These
sweet, salty and spicy beauties came from a bit of experimenting in the
kitchen. Having bought some crab meat with a chilli and crab linguini in mind I
then found a sweet potato at home and some beautiful fresh turmeric which I
thought would work well in some Thai-style fish patties. Fresh turmeric is seen
very rarely in England so is a bit exciting. Apparently it’s great for
cleansing the liver and as an anti-inflammatory so I’ve been adding it to hot
water and honey, throwing into smoothies and grating into curries or on salads.
It gives everything a beautiful colour (including your hands so be careful!)
and has a strong, earthy taste so a little goes a long way.
I
have never forgotten the crab cakes we made at Ballymaloe. The Asian flavours
brought out the crab taste and cut through the richness – so I was aiming for a
twist on this recipe. The sweet potato in the mix creates a lighter and looser
mix so they are trickier to cook, requiring spooning like fritters into a hot
pan and a gently flip. To eat with, all they needed was a simple and refreshing
avocado and tomato salsa.
Crab,
turmeric and sweet potato patties
Serves
2 (makes 6)
- Bake 1 large Sweet Potato in an oven at 220C for 45 minutes until soft. When cool enough to handle, slice down the middle and spoon out the flesh into a bowl, discarding the skin.

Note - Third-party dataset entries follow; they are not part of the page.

We ran PBE on α-cristobalite germanium oxide (P41212) and found that its energy relative to the P6222 structure is -59.17 meV/atom.
When hafnium dioxide (HfO2) (Pbca) is calculated with PBE, the computed band gap is 3.99 eV. In the lab, HfO2 (monoclinic, P21/c) shows a band gap of 5.8 eV.
We ran r²SCAN on B2 ZrRu (Pm-3m) and found that its density of states within about 0.2 eV of the Fermi level is 0.258 states/eV per atom and its mean Fermi velocity is 7.451 10⁵ m/s.
When Na3LiI4 (R-3m) is calculated with PBEsol, the mean electron mass is 0.27 electron masses.
When NbWCo6 (P-6m2) (+2.4% (0001) biaxial strain) is calculated with PBEsol, the strain normal to the (0001) plane is -1.478 %.
We ran PBE+D3(BJ) on Ga2TeSe (P-6m2) (at 3 GPa) and found that its volume is 25.1 Å³ per atom.
When HfZrNb2O8 (P-4m2) (+3% (001) biaxial strain) is calculated with PBE, the strain normal to the (001) plane is -1.246 %.
We ran LDA on CoCuIn (P3m1) and found that its volume is 13.2 Å³ per atom.
When ScAl3O6 (R-3) is calculated with PBEsol, the energy of formation is -3.22 eV per atom.
We ran AM05 on TiIn (Pm-3m) and found that its mean Fermi velocity is 2.286 10⁵ m/s.
When 2H-silicon (uniaxial [1-100] strain of -0.5%) is calculated with LDA (remark: without LO-TO splitting), the top optical phonon is 516 cm⁻¹. As measured, unstrained Si (4-layer polytype, P63/mmc) has a highest zone-centre phonon of 516 cm⁻¹ (powder, Raman at room temperature).
When Zn2SSe (F-43m) is calculated with PET-MAD-S 1.6 (machine-learned potential), the volume is 21.1 Å³ per atom.
When potassium niobium oxide (KNbO3) (Pm-3m) (+2% (001) biaxial strain) is calculated with PET-MAD-S 1.6+D3(BJ) (machine-learned potential), the volume is 13.1 Å³ per atom. When unstrained KNbO3 (P4mm) is measured, the volume is 12.98 Å³/atom (diffraction).
We ran HSE06 on Ba3ZrHf2O9 (Cmmm) and found that its computed smallest direct gap is 5.140 eV.
We ran CHGNet 0.3.0 (machine-learned potential) on γ-TiFeH2 (Cmmm) (-0.8% (001) biaxial strain) and found that its volume is 7.4 Å³ per atom. In experiments on unstrained TiFeH2 (P2/m), the volume is 7.78 Å³/atom (diffraction).
We ran r2SCAN+D3(BJ) on spinel ZnSc2O4 (-2% (001) biaxial strain) and found that its volume is 11.5 Å³ per atom.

Calculated properties

r²SCAN run on LaRhCuGa2 in P4/nmm finished: interband part of Im ε(ω) at a photon energy of 0.5 eV = 86, interband part of Im ε(ω) at a photon energy of 0.75 eV = 45, interband part of Im ε(ω) at a photon energy of 1 eV = 36, interband part of Im ε(ω) at a photon energy of 1.25 eV = 29, interband part of Im ε(ω) at a photon energy of 1.5 eV = 26, interband part of Im ε(ω) at a photon energy of 2 eV = 20
r2SCAN+rVV10 run on La6P3Se2S in #12 finished: interband part of Im ε(ω) at a photon energy of 3 eV = 5.0, interband part of Im ε(ω) at a photon energy of 5 eV = 7.6
r²SCAN run on EuZn2Si2 in #139 finished: interband part of Im ε(ω) at a photon energy of 0.5 eV = 30, interband part of Im ε(ω) at a photon energy of 0.75 eV = 21, interband part of Im ε(ω) at a photon energy of 1 eV = 25, interband part of Im ε(ω) at a photon energy of 1.25 eV = 19, interband part of Im ε(ω) at a photon energy of 1.5 eV = 16, interband part of Im ε(ω) at a photon energy of 2 eV = 23
r2SCAN+rVV10 run on La10Ga5Br4 in #140 finished: interband part of Im ε(ω) at a photon energy of 0.5 eV = 33, interband part of Im ε(ω) at a photon energy of 0.75 eV = 31, interband part of Im ε(ω) at a photon energy of 1 eV = 28, interband part of Im ε(ω) at a photon energy of 1.25 eV = 23, interband part of Im ε(ω) at a photon energy of 1.5 eV = 21, interband part of Im ε(ω) at a photon energy of 2 eV = 18
r²SCAN run on Ba2Sr3Si7 in P-62m finished: interband part of Im ε(ω) at a photon energy of 0.5 eV = 20, interband part of Im ε(ω) at a photon energy of 0.75 eV = 15, interband part of Im ε(ω) at a photon energy of 1 eV = 9.6, interband part of Im ε(ω) at a photon energy of 1.25 eV = 12, interband part of Im ε(ω) at a photon energy of 1.5 eV = 11, interband part of Im ε(ω) at a photon energy of 2 eV = 8.8
r²SCAN run on Y2NiGa3 in #156 finished: interband part of Im ε(ω) at a photon energy of 3 eV = 12, interband part of Im ε(ω) at a photon energy of 5 eV = 9.4
r²SCAN run on BaAg5Cd in #119 finished: interband part of Im ε(ω) at a photon energy of 0.5 eV = 56, interband part of Im ε(ω) at a photon energy of 0.75 eV = 40, interband part of Im ε(ω) at a photon energy of 1 eV = 34, interband part of Im ε(ω) at a photon energy of 1.25 eV = 29, interband part of Im ε(ω) at a photon energy of 1.5 eV = 31, interband part of Im ε(ω) at a photon energy of 2 eV = 10
r²SCAN run on Ba3Pd7B2 in #166 finished: interband part of Im ε(ω) at a photon energy of 0.5 eV = 70, interband part of Im ε(ω) at a photon energy of 0.75 eV = 35, interband part of Im ε(ω) at a photon energy of 1 eV = 21, interband part of Im ε(ω) at a photon energy of 1.25 eV = 14, interband part of Im ε(ω) at a photon energy of 1.5 eV = 14, interband part of Im ε(ω) at a photon energy of 2 eV = 15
Simulation summary

[r2SCAN+rVV10] Fe3GeO4 (I-42m) (remark: not the ground state): net spin moment = 1.50 μ_B/atom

Calculated properties

Within WC, the Zr4NiAg(101) surface (No. 124) (8.2 Å thick film) is found to have a density of states within about 0.2 eV of the Fermi level of 1.292 states/eV per atom. Within PBEsol+DMFT, RuNi5 (Pmmn) is found to have a largest lasting moment of a d shell in the paramagnet of 0.420 μB, a largest instantaneous moment of a d shell of 1.588 μB and a mass enhancement of the quasiparticles of 1.781. Within r2SCAN+SOC, a neutral Ag interstitial in Ba2MgAg3Zn4 (P-4m2) (30-atom cell, from the pure elements) (remark: doubtful: it includes the strain energy of another functional's geometry) is found to have a formation energy of 0.5 eV. Within mBEEF, ScZrS (No. 129) is found to have a density of states within about 0.4 eV of the Fermi level of 0.762 states/eV per atom. Within HSE, In3AsSb2 (No. 36) is found to have a calculated band gap of 0.0 eV. Neutral Zn on the Ga site (4-fold site) in ZnGa5O8 (No. 119) (supercell of 28 atoms) was studied in HSE03, where its density of states within about 0.4 eV of the Fermi level equals 0.040 states/eV per atom. Pt substituting for Ni in NiWO4 (P2/c) (1 in 4) was studied in r²SCAN (remark: doubtful: the moment doesn't fit the electron count, so bands are partly filled on this k-mesh), where its net spin moment of the cell equals 4.291 μB and its largest spin moment on one atom equals 1.643 μB. Within LDA, a Sn dopant on an Al site (site 1 of 3) in Ca2IrPt3Al4 (No. 21) (1 out of 12) is found to have a density of states within about 0.4 eV of the Fermi level of 0.423 states/eV per atom. A Sr dopant on a Mo site in MoP (No. 156) (1 out of 18) was studied in GGA-PBEsol, where its density of states within about 0.4 eV of the Fermi level equals 0.417 states/eV per atom. Within HISS, the ilmenite-type ZnSnO3(10-11) surface (No. 148) (8.7 Å thick film) is found to have a calculated band gap of 3.9 eV. When bulk ZnSnO3 (R-3) is measured, the optical gap is 3.7 eV (at an unstated temperature, by optical absorption). the LaRuSi2(010) surface (No. 11) (4.1 Å thick film) was studied in r²SCAN (remark: doubtful), where its density of states within about 0.2 eV of the Fermi level equals 0.555 states/eV per atom. Within rVV10, a Cu dopant on a Pt site in IrPtGe (No. 216) (1 out of 8) is found to have a density of states within about 0.4 eV of the Fermi level of 0.335 states/eV per atom. MnPtF6 (No. 148) was studied in r²SCAN (remark: not the ground state), where its net magnetic moment equals 0.6 μB per atom. the Hf3RhCo2(101) surface (No. 123) (11.9 Å thick film) was studied in GGA-PBEsol, where its surface energy equals 2.4 J/m². Within r²SCAN, neutral Au on the Ag site (site 1 of 7) in AuAg12Sn3 (No. 38) (32-atom supercell, elemental reference states) is found to have a formation energy of -0.1 eV. Within PET-OMat-S (machine-learned potential), the Y3RhPd2In2Sn(010) surface (No. 38) (13.2 Å thick film) is found to have a surface energy of 1.2 J/m².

According to r2SCAN+U, V3Sr4O10 in Immm, #71 has a net magnetic moment μ of 0.00 μB per atom.
At the DFT-r2SCAN level, ZnCaSi2N4 in I-4, #82 shows a mean phonon frequency ⟨ω⟩ for Ca atoms of 248 1/cm, a mean phonon frequency ⟨ω⟩ for Zn atoms of 153 1/cm, a mean phonon frequency ⟨ω⟩ for Si atoms of 523 1/cm and a mean phonon frequency ⟨ω⟩ for N atoms of 597 1/cm.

- Finely chop 1 Garlic Clove, ½ Red Chilli (depending on how much spice you like) and a handful of Coriander and mix into the potato with a handful of chopped spinach, 1 tbsp Fish Sauce, 1 tbsp Rice Wine Vinegar and 50g Ground Almonds/Flour/or Breadcrumbs.
- Stir in 100g of crab meat (half white and brown). Taste and season.
- Heat 2 tbsp Coconut Oil in a frying pan. Drop 2 tbsp of the mixture into the pan and cook for a few minutes until the bottom has crisped up and you are able to flip it over.
- Serve hot or cold with a salsa of chopped Avocado, Vine Tomatoes and Red Onion.